According to the abstract on the Ramex algorithm below, what kind of visualization lets a non-expert user understand the sequences? Please answer in a few words.

(Beginning of Selected extract)

Information Technology Reference
In-Depth Information
Ramex: A Sequence Mining Algorithm Using Poly-trees
Luís Cavique
Departamento de Ciências e Tecnologia, Universidade Aberta, Portugal
lcavique@uab.pt
Abstract. Sequence mining combines the discovery of frequent itemsets and
the order they appear in. Most of the sequence pattern discovery techniques
present some handicaps like the generation of a huge number of rules and the
lack of scalability. In this work the proposed algorithm concerns the analysis of
the whole rather than the parts, thus providing a holistic view of the sequences.
The algorithm analyzes event logs and allows a non-expert user to understand
the sequences using a poly-tree visualization. The scalability associated with
condensed data structures, which shrink the data without losing information,
allows dealing with the Big Data challenge. Ramex was implemented in
different scenarios.
Keywords: pervasive business intelligence, sequence mining, poly-trees.

(End of Selected extract)
(Beginning of Dataset entries)

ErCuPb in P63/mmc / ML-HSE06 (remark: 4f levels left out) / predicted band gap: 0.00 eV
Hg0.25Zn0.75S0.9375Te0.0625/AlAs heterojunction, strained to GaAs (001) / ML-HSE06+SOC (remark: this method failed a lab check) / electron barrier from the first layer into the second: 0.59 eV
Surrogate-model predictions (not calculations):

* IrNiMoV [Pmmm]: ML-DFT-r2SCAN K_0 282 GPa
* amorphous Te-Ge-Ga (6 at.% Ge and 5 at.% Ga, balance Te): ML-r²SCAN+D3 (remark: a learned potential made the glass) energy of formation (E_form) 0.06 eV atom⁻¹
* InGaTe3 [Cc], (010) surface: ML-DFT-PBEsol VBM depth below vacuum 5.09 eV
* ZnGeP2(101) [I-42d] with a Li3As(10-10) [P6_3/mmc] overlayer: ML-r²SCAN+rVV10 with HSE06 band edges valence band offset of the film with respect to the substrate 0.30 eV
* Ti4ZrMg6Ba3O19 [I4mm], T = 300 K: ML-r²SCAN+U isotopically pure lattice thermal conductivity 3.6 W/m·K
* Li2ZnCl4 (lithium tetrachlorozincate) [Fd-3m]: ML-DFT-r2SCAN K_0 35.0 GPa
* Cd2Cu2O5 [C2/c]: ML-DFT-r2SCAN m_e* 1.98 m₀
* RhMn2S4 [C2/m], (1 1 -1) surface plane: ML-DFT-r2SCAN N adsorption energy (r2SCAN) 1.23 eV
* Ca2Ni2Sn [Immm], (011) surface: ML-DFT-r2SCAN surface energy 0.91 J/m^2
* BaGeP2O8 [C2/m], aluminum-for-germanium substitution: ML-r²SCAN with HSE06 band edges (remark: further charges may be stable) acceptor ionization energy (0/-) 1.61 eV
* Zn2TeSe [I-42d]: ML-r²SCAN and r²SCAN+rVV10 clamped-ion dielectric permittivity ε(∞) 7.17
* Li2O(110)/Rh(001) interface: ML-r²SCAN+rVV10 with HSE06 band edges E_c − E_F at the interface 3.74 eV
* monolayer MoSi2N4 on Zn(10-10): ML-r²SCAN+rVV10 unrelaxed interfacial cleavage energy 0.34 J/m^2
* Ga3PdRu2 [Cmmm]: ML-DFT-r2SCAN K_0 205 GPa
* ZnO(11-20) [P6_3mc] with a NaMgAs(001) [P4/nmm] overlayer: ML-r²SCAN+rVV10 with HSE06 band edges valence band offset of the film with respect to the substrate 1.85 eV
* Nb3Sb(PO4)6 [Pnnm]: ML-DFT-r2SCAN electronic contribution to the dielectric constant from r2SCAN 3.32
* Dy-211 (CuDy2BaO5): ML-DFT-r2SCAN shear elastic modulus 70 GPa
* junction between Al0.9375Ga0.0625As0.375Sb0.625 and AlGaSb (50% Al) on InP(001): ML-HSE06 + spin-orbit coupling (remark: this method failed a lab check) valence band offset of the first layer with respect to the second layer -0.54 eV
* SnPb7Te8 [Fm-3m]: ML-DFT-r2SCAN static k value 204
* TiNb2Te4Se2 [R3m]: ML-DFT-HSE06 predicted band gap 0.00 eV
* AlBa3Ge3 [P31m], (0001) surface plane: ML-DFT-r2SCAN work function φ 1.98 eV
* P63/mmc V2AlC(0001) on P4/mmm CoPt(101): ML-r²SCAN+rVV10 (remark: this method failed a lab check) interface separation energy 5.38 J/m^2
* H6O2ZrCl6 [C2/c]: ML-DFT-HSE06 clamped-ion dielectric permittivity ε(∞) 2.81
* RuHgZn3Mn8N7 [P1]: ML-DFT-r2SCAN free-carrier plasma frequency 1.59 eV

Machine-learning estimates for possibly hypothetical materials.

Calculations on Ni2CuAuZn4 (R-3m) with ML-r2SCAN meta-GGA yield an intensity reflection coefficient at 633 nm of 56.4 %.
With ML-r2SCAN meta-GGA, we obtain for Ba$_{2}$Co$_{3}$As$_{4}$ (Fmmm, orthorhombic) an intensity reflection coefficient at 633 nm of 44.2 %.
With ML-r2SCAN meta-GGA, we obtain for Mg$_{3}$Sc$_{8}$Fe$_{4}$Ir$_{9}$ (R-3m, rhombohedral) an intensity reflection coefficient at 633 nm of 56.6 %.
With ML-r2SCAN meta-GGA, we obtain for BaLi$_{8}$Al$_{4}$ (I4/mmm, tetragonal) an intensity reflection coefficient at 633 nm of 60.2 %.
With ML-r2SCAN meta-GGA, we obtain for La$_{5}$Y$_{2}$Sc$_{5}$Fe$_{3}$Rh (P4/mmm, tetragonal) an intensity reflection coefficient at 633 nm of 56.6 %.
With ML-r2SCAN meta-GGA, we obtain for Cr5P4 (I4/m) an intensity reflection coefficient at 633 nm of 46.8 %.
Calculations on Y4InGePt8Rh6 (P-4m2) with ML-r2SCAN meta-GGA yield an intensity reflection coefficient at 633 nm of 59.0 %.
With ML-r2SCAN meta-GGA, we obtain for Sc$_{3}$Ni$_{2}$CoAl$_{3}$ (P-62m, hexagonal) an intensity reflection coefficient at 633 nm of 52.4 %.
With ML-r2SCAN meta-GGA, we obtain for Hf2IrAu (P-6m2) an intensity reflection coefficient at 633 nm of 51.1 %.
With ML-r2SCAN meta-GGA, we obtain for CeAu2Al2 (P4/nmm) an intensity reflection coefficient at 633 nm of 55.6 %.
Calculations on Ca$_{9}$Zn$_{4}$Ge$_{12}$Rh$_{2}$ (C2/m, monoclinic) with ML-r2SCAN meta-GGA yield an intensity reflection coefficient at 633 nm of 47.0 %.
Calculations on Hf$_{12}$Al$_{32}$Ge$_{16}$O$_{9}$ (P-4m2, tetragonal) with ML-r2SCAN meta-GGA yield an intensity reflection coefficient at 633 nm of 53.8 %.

(End of Dataset entries)
(Beginning of Dataset entries)

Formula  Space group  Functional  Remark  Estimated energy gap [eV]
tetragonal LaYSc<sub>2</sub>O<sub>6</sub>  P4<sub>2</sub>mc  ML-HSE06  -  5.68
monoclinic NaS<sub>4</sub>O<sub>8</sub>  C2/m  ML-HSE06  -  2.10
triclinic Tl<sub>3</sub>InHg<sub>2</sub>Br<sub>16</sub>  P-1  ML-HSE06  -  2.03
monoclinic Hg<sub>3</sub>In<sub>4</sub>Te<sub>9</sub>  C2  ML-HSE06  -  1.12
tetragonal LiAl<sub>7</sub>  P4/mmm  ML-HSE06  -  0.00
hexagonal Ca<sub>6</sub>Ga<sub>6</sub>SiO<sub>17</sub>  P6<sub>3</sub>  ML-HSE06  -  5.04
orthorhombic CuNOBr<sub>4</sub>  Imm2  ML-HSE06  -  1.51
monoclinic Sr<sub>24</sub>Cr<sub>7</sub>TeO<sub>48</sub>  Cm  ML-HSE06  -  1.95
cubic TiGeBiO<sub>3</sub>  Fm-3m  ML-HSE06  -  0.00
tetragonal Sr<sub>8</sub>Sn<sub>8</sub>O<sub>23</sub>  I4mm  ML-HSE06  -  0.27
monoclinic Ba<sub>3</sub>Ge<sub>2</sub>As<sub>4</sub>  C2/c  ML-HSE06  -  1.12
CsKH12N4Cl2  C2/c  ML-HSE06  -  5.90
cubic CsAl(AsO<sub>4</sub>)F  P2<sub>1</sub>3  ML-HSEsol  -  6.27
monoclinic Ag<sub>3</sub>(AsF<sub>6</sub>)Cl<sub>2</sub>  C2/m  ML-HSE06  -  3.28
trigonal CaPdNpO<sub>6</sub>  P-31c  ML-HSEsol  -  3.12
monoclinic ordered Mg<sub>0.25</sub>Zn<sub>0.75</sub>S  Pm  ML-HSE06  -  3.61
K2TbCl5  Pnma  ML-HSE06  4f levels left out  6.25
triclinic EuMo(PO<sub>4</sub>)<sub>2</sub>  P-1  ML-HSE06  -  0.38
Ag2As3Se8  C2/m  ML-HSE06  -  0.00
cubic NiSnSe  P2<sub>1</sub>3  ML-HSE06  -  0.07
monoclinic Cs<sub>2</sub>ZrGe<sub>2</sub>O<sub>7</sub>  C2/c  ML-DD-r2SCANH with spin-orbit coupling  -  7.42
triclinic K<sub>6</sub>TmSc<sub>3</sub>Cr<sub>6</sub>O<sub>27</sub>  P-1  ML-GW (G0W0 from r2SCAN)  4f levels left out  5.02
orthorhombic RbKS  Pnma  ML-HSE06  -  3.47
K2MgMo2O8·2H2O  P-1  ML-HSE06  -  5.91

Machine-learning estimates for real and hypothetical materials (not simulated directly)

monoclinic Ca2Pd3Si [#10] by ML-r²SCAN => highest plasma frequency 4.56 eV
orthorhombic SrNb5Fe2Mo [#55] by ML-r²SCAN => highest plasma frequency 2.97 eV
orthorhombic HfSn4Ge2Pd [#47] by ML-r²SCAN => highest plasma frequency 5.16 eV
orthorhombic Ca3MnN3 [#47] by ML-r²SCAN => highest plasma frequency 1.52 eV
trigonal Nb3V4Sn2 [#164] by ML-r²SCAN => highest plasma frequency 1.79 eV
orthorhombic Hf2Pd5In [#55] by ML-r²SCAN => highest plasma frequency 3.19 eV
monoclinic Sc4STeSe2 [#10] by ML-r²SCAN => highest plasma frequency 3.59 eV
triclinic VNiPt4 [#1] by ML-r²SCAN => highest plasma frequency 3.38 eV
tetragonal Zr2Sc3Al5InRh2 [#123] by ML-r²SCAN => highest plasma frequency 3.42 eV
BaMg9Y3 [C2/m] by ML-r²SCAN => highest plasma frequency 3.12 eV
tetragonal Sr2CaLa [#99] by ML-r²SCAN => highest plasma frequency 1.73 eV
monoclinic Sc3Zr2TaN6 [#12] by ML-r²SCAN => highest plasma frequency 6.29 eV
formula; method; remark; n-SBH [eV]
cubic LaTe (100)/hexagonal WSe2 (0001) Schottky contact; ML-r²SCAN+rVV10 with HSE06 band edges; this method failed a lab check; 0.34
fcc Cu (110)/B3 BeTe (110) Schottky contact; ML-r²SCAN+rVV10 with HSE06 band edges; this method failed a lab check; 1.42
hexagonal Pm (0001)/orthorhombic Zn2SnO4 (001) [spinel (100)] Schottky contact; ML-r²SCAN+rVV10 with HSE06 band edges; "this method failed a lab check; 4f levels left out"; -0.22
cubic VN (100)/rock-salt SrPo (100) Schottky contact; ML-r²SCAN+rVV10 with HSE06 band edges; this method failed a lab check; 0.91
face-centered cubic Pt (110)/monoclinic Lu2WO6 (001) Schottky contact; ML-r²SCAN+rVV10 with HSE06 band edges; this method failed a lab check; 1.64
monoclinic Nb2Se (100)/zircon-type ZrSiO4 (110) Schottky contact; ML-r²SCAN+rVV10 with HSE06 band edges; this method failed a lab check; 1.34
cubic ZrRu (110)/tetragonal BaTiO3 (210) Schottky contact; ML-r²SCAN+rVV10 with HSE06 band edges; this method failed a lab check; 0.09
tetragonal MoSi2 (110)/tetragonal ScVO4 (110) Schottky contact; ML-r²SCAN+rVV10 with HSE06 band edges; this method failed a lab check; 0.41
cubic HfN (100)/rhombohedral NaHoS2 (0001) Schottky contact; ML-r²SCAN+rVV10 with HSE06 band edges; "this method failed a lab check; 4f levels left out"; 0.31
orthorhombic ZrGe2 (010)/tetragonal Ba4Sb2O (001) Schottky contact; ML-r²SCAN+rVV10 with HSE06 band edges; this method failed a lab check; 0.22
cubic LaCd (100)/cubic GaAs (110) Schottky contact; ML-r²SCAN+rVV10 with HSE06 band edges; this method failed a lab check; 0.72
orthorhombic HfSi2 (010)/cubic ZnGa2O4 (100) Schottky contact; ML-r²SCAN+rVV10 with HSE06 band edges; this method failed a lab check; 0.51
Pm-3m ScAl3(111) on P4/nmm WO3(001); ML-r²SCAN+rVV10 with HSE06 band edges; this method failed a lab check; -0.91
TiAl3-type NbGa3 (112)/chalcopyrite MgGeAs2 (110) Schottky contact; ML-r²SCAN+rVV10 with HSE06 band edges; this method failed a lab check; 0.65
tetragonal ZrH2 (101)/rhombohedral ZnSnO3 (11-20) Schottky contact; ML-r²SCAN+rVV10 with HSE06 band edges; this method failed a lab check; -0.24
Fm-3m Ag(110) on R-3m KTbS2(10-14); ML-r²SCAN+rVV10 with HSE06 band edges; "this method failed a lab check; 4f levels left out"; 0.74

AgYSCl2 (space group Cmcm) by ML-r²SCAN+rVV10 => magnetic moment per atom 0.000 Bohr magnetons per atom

(End of Dataset entries)

== Exercise response ==
A poly-tree visualization.